Find the identity and invertible elements in Z of the binary operation * defined as a * b = a + b-4, `AA a, b in Z`.

To solve the problem of finding the identity and invertible elements in \( \mathbb{Z} \) for the binary operation defined as \( a * b = a + b - 4 \), we can follow these steps: ### Step 1: Find the Identity Element To find the identity element \( e \), we need to satisfy the condition: \[ a * e = a \] Substituting the operation into this equation gives: \[ a + e - 4 = a \] Now, we can simplify this equation: \[ e - 4 = 0 \] From this, we can solve for \( e \): \[ e = 4 \] Thus, the identity element is \( e = 4 \). ### Step 2: Find the Inverse Element Next, we need to find the inverse element for any \( a \in \mathbb{Z} \).

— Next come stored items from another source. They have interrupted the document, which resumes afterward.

Simulation summary

Q: What does PET-MAD-S 1.6+D3(BJ) (machine-learned potential) give for Ca substituting for Rb (CaRb) in RbLaMo<sub>2</sub>O<sub>8</sub> [P4/nnc] (substituted fraction x = 1/4)?
A: The substitution energy is -2.06 eV.

Task: estimate the r²SCAN result for Ge substituting for Pt (GePt) (site 1 of 2) in D0c Pt<sub>3</sub>Al (substituted fraction x = 1/24).
Answer: substitution energy 0.16 eV

Task: estimate the PET-OMAD-S (machine-learned potential) result for Mg substituting for Bi (MgBi) in LaCu<sub>2</sub>BiO<sub>2</sub>Te<sub>2</sub> [P4mm] (substituted fraction x = 1/4).
Answer: substitution energy -2.33 eV

Task: estimate the r²SCAN+SOC result for Na substituting for Ca in CaCd2 [P63/mmc] (1 in 12) (remark: doubtful: it includes the strain energy of another functional's geometry).
Answer: substitution energy 0.67 eV

Task: estimate the r²SCAN+rVV10 result for Mo substituting for Ge (MoGe) (6-fold site) in Ge<sub>3</sub>N<sub>4</sub> (germanium nitride) [I4<sub>1</sub>/amd] (substituted fraction x = 1/12).
Answer: substitution energy 0.94 eV

Q: What does r²SCAN+D3(BJ)+SOC give for Se substituting for Br (SeBr) in ZrIBr<sub>2</sub> [Cmcm] (substituted fraction x = 1/16) (remark: doubtful: it includes the strain energy of another functional's geometry)?
A: The substitution energy is 0.24 eV.

Task: estimate the BEEF-vdW result for Au substituting for Sn (AuSn) (site 1 of 7) in CdSn<sub>7</sub>O<sub>8</sub> [P4mm] (substituted fraction x = 1/14) (remark: doubtful: it includes the strain energy of another functional's geometry).
Answer: substitution energy 1.69 eV

Task: estimate the SevenNet-0 (machine-learned potential) result for O substituting for N (ON) (site 1 of 2) in Y<sub>5</sub>TiN<sub>6</sub> [C2/m] (substituted fraction x = 1/18).
Answer: substitution energy -3.01 eV

Task: estimate the r²SCAN+D3(BJ) result for Ge substituting for Sb (next to 3 S and 3 Te) in Sb2S2Te [R3m] (1 in 14) (remark: doubtful: the cells may differ in a second way, such as a distortion that only some of them made, so their differences needn't come from the stated change).
Answer: substitution energy 0.20 eV

Q: What does LDA give for Sb substituting for Si (SbSi) in A15 trimolybdenum silicide [Pm-3n] (substituted fraction x = 1/8) (remark: doubtful: it includes the strain energy of another functional's geometry)?
A: The substitution energy is 1.92 eV.

Q: What does HSE give for Mn substituting for vanadium (Mn<sub>V</sub>) in Ti<sub>2</sub>VFe [P4/mmm] (substituted fraction x = 1/8)?
A: The substitution energy is 0.50 eV.

Q: What does MACE-MPA-0 (machine-learned potential) give for Pb substituting for Mo (PbMo) in Nb<sub>2</sub>MoRu [Fm-3m] (substituted fraction x = 1/8)?
A: The substitution energy is 2.33 eV.

Q: What does GGA-PBEsol give for Bi substituting for Mg (BiMg) in Mg<sub>2</sub>Pb<sub>3</sub>S<sub>5</sub> [C2/m] (substituted fraction x = 1/6)?
A: The substitution energy is 2.54 eV.

Q: What does LDA give for Se substituting for Te (SeTe) in Mo<sub>2</sub>S<sub>3</sub>Te [P-3m1] (substituted fraction x = 1/6) (remark: doubtful: it includes the strain energy of another functional's geometry)?
A: The substitution energy is -1.04 eV.

Task: estimate the optPBE-vdW result for Li substituting for Ta (6-fold site) in TaN [P-62m] (1 in 18) (remark: doubtful: it includes the strain energy of another functional's geometry).
Answer: substitution energy 1.20 eV

Task: estimate the GGA-PBEsol result for Hg substituting for Ga (HgGa) in Cr<sub>3</sub>GaN [R-3m] (substituted fraction x = 1/7).
Answer: substitution energy 1.28 eV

The inverse element \( x \) must satisfy: \[ a * x = e \] Since we found \( e = 4 \), we can write: \[ a * x = 4 \] Substituting the operation gives: \[ a + x - 4 = 4 \] Now, we can simplify this equation: \[ a + x = 4 + 4 \] This simplifies to: \[ a + x = 8 \] Now, we can solve for \( x \): \[ x = 8 - a \] Thus, the inverse element of \( a \) is \( x = 8 - a \). ### Summary of Results - The identity element in \( \mathbb{Z} \) for the operation \( * \) is \( 4 \). - The inverse element of any \( a \in \mathbb{Z} \) is \( 8 - a \).